The only preference I have for the styles of the blog is something clean and preferably reflective of the blogger's personality, but really the only thing that matters is little clutter that makes for easy scrolling and post finding. I can't think of an image to put with this blog post.... Todaloo.

Tuesday, November 19, 2013

I wrote a thing about a pretty stranger


            The girl sitting across from me at Starbucks has nothing but her laptop and her iphone on the table in front of her. The lighted apple on the back of her computer appears lavender through the gray laptop case, almost the same color as her faded cardigan. She has dark eyes and several gold bracelets around her right wrist. Her perfectly threaded brow is furrowed intently whether she’s looking at her phone or her computer – she alternates between the two. She has shiny dark hair parted to the right and often looks away from her computer or phone with a calculating or even confused look, as though working on a very hard problem. She has gorgeous skin, and appears to have some sort of south asian background. As I’m typing, a dark boy with a rust colored beanie comes to meet her and sits across from her at the small table. He hands her a drink and her lips purse as she takes a sip as though it is not her ideal drink. She then explains that she is trying to memorize a story.

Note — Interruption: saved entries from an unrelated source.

Estimates, from a fitted model

# ML-estimated volume per atom [Å³/atom]; ML-estimated highest phonon frequency [cm⁻¹]; ML-estimated point of fusion [kelvin]
SmNiB4 10.20 884 2095
BaAlSnH 24.3 1150 1030
Bi1.95In0.05Se3 28.4 177 990
ZrNb3O6 13.20 754 2221
Ca5Ag3B3O9F4 13.24 1306 1388
Ag2Zn2B12Se21 20.9 802 970
Cu8H2Os3N2O8 11.96 1365 1077
ErMoClO4 16.79 889 1545
P6_3mc CeHfAu 24.5 159 1605
Li2CdCuC6N6 16.13 2132 645
K14ZnSi16 30.8 524 866
Li2CuMoH8N2O4 8.91 2815 708
Li4Eu3YO8 12.45 615 1896
Zn2B2O5 10.38 1397 1336
C3Cl3H8NiP 13.00 3053 391
BaFeNiF7 13.26 618 1110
Pr2Pt4Zn3(101) slab (Cmce, No. 64) by ML-r2SCAN+rVV10 -> work function 3.85 eV
SrMg4Ir(101) slab (Pmma, No. 51) by ML-r2SCAN -> work function 2.84 eV
Pd15B2(2-1-12) slab (P-31c, No. 163) by ML-r2SCAN+rVV10 -> work function 5.02 eV
Sr2Al4Fe3Pt15(10-1) slab (Pm, No. 6) by ML-r2SCAN -> work function 4.06 eV
Hf19Ge5(101) slab (P2/m, No. 10) by ML-r2SCAN -> work function 3.77 eV
Si2SnOs3W3(210) slab (Pnma, No. 62) by ML-r2SCAN -> work function 4.72 eV
W2N (P-31m), (11-21) surface by ML-r2SCAN -> work function 4.69 eV
Sc2C(01-13) slab (P-3m1, No. 164) by ML-r2SCAN -> work function 3.10 eV
Sc2HfAl6(10-11) slab (P6/mmm, No. 191) by ML-r2SCAN -> work function 4.04 eV
Cu2CSe3(010) slab (Cmc21, No. 36) by ML-r2SCAN -> work function 5.19 eV
CrNiC (Pbcm), (110) surface by ML-r2SCAN -> work function 4.45 eV
TaNi2Ti(010) slab (Cmcm, No. 63) by ML-r2SCAN -> work function 4.26 eV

{"formula": "amorphous Al46Zr32Li22 oxide", "xc": "ML-DFT-r2SCAN", "remark": "a learned potential made the glass", "static dielectric constant ε0": 13.3}
{"formula": "melt-quenched amorphous Ge0.37Sb0.08Se0.55", "xc": "ML-DFT-r2SCAN", "remark": "a learned potential made the glass", "static dielectric constant ε0": 18.3}
{"formula": "melt-quenched amorphous titanium silicon gallium oxynitride (Si/(Ti+Si+Ga) = 0.36, Ga/(Ti+Si+Ga) = 0.24, N/(N+O) = 0.28)", "xc": "ML-DFT-r2SCAN", "remark": "a learned potential made the glass", "static dielectric constant ε0": 13.9}
{"formula": "amorphous Ge44Si32Se24", "xc": "ML-DFT-r2SCAN", "remark": "a learned potential made the glass", "static dielectric constant ε0": 16.4}
{"formula": "amorphous Ge69Bi16Ga9Sb6 oxide", "xc": "ML-DFT-r2SCAN", "remark": "a learned potential made the glass", "static dielectric constant ε0": 9.0}
{"formula": "amorphous Si46Hf34Zr20 oxide", "xc": "ML-DFT-r2SCAN", "remark": "a learned potential made the glass", "static dielectric constant ε0": 10.4}
{"formula": "amorphous Al42B38Hf20 oxide", "xc": "ML-DFT-r2SCAN", "remark": "a learned potential made the glass", "static dielectric constant ε0": 8.5}
{"formula": "melt-quenched amorphous Al0.56Ti0.44O1.72", "xc": "ML-DFT-r2SCAN", "remark": "a learned potential made the glass", "static dielectric constant ε0": 16.2}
Ba4Ta3O10 in I4/mmm, tetragonal was studied in ML-DFT-r2SCAN (remark: without LO-TO splitting), where its highest Γ-point phonon frequency equals 616 1/cm. Within ML-DFT-r2SCAN, Zr3Ta3Ge3N13 in C2, monoclinic (remark: without LO-TO splitting) is found to have a highest Γ-point phonon frequency of 846 1/cm. Within ML-PBE0, C-type terbium(III) oxide (remark: without LO-TO splitting) is found to have a highest Γ-point phonon frequency of 587 1/cm. KVTeO6 in Cc, monoclinic was studied in ML-r2SCANh (remark: without LO-TO splitting), where its highest Γ-point phonon frequency equals 898 1/cm.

# Predictions of a model fitted to DFT for real and hypothetical materials (not first-principles results)

## tetragonal CaAgZnSi2 (I-4m2)
ML-r2SCAN results
bulk modulus B0: 83 GPa

## NbV2Pt8 (C2/m)
ML-PBEsol results
bulk modulus B0: 277 GPa

## cubic Al7Sb9 (F-43m)
ML-r²SCAN+rVV10 results
bulk modulus B0: 50 GPa

## rhombohedral Ba9Ca3Mg5Ag3Pt3 (R3m)
ML-r2SCAN results
bulk modulus B0: 19 GPa

## monoclinic Zr3InCu4Si4 (C2/m)
ML-r2SCAN results
bulk modulus B0: 140 GPa

## monoclinic Sr2Mo2Pb2C (C2/m)
ML-r2SCAN results
bulk modulus B0: 57 GPa

## orthorhombic ZrNiO (Pnma)
ML-LDA results
bulk modulus B0: 204 GPa

## orthorhombic Nb70Ag2Pd5Pt3 (Pmmm)
ML-r2SCAN results
bulk modulus B0: 185 GPa

## tetragonal Ba7Cd2Cu4Hf4O21 (I-4m2)
ML-r2SCAN results
bulk modulus B0: 126 GPa

## cubic RbRh2 (P4_332)
ML-r²SCAN+rVV10 results
bulk modulus B0: 80 GPa

## monoclinic Sr8IrIn2 (C2/m)
ML-r2SCAN results
bulk modulus B0: 21 GPa

## orthorhombic ZrZn2Fe3Ni3Pd9 (Cmmm)
ML-r2SCAN results
bulk modulus B0: 178 GPa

ML estimates for known or invented materials:

When Sr4NTe (space group C2/c) is calculated with ML-r2SCAN+rVV10, the ωp is 1.6 eV.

The two begin to engage in very sporadic small talk as they work on their individual assignments. He has never heard of Jane Eyre. This kind of grosses her out.

             

            Lena’s right leg absent mindedly vibrated as she waited, checking her phone every few seconds between attempting to memorize her lines. Her French partner was already fifteen minutes late and if they didn’t rehearse she knew she would not get out of the C range in this French class that she probably shouldn’t have tested into in the first place. Lena recalled the only time previously she had rehearsed with Jake, and was not looking forward to today’s sequel to the encounter.
            After another five minutes of anxiously preparing for the “date,” as Jake had grossly called it, she saw him descending the stairs, carrying a two beverages. She eagerly took the one he extended to her, grateful despite herself for free caffeine, but her brows immediately joined in disgust as she tasted grainy chocolate.
            “What is it?” She asked.
            “Peppermint  mocha,” Jake replied with that half smile that followed the curve of his chin strap facial hair. “What, you don’t like it?”
            “No it’s fine. It’s just… strong. It’s a lot. I usually get something more coffee based.”
            Silence. Lena turned back to her computer, indicating to Jake that she needed another minute to go over her lines. Feeling the silence weighing on her, she said, not looking away from her computer, “So do you come here often?”
            Jake replied to unhearing ears, as Lena had no interest in Jake’s spare time activities.
            More silence. Jake had not so much as touched his drink. “So do you wanna get started?” suggested Jake.
            “Yeah, fine, sure.”
            Lena cleared her throat and took one last glance over the format, knowing that Jake was unlikely to have prepared thoroughly enough, and she might have to cover for him. “Go ahead.”
            “La semaine dermiere, je suis allée au Chicago pour –“
            “Á Chicago,” Lena interrupted.
            “What?”
            “It should be á Chicago because it’s a city. That’s the preposition.”
            “Oh.”
            “Go on.”
            “Je suis allée Á Chicago pour la match de football americain contre Northwestern et Michigan.”
            Prepared, Lena replied, “Oh, qui a gagné?”
            “Shouldn’t it be ‘ce qui?’”
            “What?”
            “It should be ‘ce qui’ because there’s no noun preceding the relative pronoun.”
            Lena exhaled sharply, frustrated at his correctness. He was so lazy yet somehow he did better on the exams. Tense, Lena glowered over at Jake, who merely shrugged his shoulders. For some inexplicable reason, Lena’s face was getting hot and she felt a lump in her throat.
            “Everything okay?” Asked Jake.
            “I just don’t get why I can’t fucking GET this relative pronoun thing. I’m in calc three for engineering and I can’t fucking figure out the difference between ‘qui’ and ‘ce qui?’ What the fuck is wrong with me?”
            “Whoa whoa, baby, calm down, it’s okay, it’s all cool,” cooed Jake, rubbing her arm.
            Lena jumped violently and knocked over her drink.
            “Don’t touch me, don’t call me that, please don’t touch me.”
            “Can you calm down? You’re making a scene,” replied Jake, not removing his hand from her shoulder.
            “Can you not touch me? Can you please not touch me?”
            “I’m trying to help you, I’m afraid you’re gonna go crazy,” explained Jake, still not raising his voice even a decibel.
            Lena was frustrated by his calmness. Why did she hate him? Why was she getting so upset over a French grammatical error? Why did she feel so threatened by him?
            “You spilled your drink. Let me get you another one.”
            “I don’t want another drink! I don’t want your gross chocolate abomination!”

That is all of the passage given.